Requirement
According to the archived Phabricator page on the SHF_STRING patch, how many bytes long is the binary that Gold produces?
----- Text passage
This is an archive of the discontinued LLVM Phabricator instance.

Mere SHF_STRING
ClosedPublic

Authored by rafael on Oct 21 2015, 2:15 PM.

Details

Reviewers
ruiu
Summary

This as another early patch FYI.

The main issues with this one is the use of llvm::StringTableBuilder. It assumes a specific string format and we have to hack around it. It is also fairly slow.

With this patch the size of clang goes from 87499552 to 77160296, but the link time goes from 0.527103515 to 1.072978416.

Gold produces a binary that is 64589560 bytes long in 1.099916754 seconds.

I will try to code a more efficient StringTableBuilder and optimize offset lookups.

Diff Detail

Event Timeline

rafael updated this revision to Diff 38048.Oct 21 2015, 2:15 PM
rafael retitled this revision from to Mere SHF_STRING.
rafael updated this object.
rafael added a reviewer: ruiu.
rafael added a subscriber: llvm-commits.
ruiu edited edge metadata.Oct 21 2015, 2:35 PM

Do we have a balance tree or trie in LLVM? Is there any other good data structure to find common string prefix quickly?

Adding strings to the merge section in string length order (insert longer strings first) would help?
----------
----- Data under study
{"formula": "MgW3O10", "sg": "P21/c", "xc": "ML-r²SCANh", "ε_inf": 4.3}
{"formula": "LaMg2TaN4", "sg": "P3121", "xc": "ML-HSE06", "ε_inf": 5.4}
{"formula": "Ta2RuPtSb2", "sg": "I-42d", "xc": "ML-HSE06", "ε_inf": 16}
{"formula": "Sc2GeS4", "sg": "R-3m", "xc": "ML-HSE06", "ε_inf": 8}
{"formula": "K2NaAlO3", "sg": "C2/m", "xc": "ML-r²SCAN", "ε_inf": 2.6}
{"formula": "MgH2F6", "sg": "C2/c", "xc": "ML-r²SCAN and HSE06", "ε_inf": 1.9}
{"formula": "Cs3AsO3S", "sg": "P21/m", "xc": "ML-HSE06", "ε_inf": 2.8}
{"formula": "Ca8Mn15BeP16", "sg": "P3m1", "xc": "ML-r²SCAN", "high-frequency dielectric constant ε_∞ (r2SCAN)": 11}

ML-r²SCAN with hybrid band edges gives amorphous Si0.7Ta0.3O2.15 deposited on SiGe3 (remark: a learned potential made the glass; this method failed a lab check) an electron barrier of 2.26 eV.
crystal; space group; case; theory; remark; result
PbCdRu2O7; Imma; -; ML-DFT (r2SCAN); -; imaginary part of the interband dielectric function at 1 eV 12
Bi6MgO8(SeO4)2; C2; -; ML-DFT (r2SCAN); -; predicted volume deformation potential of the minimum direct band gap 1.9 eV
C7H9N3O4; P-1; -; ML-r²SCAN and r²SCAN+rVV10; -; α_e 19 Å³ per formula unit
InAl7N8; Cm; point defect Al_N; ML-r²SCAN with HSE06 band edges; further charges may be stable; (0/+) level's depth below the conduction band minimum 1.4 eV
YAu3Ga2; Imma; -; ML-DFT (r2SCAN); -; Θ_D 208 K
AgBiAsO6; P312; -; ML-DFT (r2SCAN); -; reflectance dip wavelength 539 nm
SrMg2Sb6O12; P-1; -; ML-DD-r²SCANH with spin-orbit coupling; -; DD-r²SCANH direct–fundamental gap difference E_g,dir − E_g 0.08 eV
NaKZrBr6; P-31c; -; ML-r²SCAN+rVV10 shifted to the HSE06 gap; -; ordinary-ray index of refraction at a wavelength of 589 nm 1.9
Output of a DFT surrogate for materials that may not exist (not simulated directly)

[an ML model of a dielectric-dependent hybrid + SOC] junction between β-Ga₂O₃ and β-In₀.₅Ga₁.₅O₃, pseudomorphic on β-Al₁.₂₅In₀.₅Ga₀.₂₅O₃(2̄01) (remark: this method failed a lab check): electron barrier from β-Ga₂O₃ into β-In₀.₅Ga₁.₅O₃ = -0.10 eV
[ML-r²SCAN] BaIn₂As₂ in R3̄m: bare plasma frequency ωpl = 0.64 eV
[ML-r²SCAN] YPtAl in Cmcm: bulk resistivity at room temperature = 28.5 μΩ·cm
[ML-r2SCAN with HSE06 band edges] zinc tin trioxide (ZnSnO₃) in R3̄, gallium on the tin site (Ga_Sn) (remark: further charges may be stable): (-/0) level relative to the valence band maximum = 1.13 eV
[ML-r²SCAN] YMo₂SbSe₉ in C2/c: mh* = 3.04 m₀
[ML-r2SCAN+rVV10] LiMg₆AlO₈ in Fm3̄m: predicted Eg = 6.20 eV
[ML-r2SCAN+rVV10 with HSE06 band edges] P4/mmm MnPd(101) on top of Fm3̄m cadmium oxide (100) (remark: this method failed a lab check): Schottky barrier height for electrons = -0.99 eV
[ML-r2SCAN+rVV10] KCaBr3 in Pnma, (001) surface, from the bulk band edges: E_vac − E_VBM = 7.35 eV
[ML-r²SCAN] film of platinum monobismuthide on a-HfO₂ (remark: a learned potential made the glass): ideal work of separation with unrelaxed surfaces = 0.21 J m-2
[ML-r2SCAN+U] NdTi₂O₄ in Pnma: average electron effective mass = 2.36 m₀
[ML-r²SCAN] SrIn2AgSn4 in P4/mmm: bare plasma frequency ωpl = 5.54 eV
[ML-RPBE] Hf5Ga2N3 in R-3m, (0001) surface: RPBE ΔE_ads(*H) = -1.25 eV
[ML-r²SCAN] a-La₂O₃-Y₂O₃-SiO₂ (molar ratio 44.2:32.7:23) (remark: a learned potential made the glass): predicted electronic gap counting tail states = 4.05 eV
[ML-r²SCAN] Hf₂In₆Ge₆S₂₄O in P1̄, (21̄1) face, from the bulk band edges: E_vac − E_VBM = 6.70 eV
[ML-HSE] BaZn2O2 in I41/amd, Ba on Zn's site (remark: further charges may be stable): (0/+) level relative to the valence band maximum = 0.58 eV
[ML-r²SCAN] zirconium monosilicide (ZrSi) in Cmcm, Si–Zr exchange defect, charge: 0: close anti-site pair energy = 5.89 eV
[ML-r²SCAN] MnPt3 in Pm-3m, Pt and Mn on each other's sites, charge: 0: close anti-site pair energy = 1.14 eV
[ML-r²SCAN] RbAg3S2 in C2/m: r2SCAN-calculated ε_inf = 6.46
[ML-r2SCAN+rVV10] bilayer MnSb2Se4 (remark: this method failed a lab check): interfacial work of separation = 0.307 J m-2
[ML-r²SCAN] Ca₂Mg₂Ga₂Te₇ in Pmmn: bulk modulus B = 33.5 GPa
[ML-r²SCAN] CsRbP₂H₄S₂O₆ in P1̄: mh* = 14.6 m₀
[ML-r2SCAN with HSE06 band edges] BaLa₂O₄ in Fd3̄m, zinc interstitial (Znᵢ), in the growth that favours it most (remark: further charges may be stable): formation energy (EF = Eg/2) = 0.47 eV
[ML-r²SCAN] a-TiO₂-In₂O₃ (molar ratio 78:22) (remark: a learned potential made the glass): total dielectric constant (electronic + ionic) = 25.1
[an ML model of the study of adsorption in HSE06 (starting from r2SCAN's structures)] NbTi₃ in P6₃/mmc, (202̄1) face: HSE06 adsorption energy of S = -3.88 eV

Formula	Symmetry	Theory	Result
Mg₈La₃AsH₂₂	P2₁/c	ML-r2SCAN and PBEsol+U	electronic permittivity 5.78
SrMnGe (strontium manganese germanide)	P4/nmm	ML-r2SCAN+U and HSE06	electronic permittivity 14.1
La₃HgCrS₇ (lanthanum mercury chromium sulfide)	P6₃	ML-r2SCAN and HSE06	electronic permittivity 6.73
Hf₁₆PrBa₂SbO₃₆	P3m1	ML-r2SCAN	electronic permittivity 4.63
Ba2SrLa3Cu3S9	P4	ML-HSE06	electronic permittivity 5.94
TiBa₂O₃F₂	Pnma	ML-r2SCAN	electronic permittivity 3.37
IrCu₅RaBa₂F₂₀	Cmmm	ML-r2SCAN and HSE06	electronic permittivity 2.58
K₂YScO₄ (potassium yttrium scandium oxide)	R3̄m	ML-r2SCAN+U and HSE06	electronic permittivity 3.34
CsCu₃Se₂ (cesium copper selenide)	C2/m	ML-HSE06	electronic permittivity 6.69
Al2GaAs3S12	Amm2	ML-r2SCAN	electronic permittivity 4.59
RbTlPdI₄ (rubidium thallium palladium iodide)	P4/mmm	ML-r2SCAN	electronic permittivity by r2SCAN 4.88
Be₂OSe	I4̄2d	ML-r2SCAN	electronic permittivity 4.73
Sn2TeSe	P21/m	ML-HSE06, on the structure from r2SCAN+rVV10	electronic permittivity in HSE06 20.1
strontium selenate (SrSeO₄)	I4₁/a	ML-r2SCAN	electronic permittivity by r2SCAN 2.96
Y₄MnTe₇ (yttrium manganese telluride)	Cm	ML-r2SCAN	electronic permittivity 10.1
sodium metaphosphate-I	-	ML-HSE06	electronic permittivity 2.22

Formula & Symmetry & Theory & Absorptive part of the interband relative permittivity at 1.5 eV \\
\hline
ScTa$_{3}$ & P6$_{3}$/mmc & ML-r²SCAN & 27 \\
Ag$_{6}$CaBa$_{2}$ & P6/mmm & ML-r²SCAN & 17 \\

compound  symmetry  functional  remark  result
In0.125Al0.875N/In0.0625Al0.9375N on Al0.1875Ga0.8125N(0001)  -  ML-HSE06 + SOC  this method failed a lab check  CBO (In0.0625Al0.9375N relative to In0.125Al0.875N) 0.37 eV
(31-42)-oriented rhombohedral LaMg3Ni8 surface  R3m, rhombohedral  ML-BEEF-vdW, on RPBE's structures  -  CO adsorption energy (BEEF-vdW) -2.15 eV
----------
The answer
64589560 bytes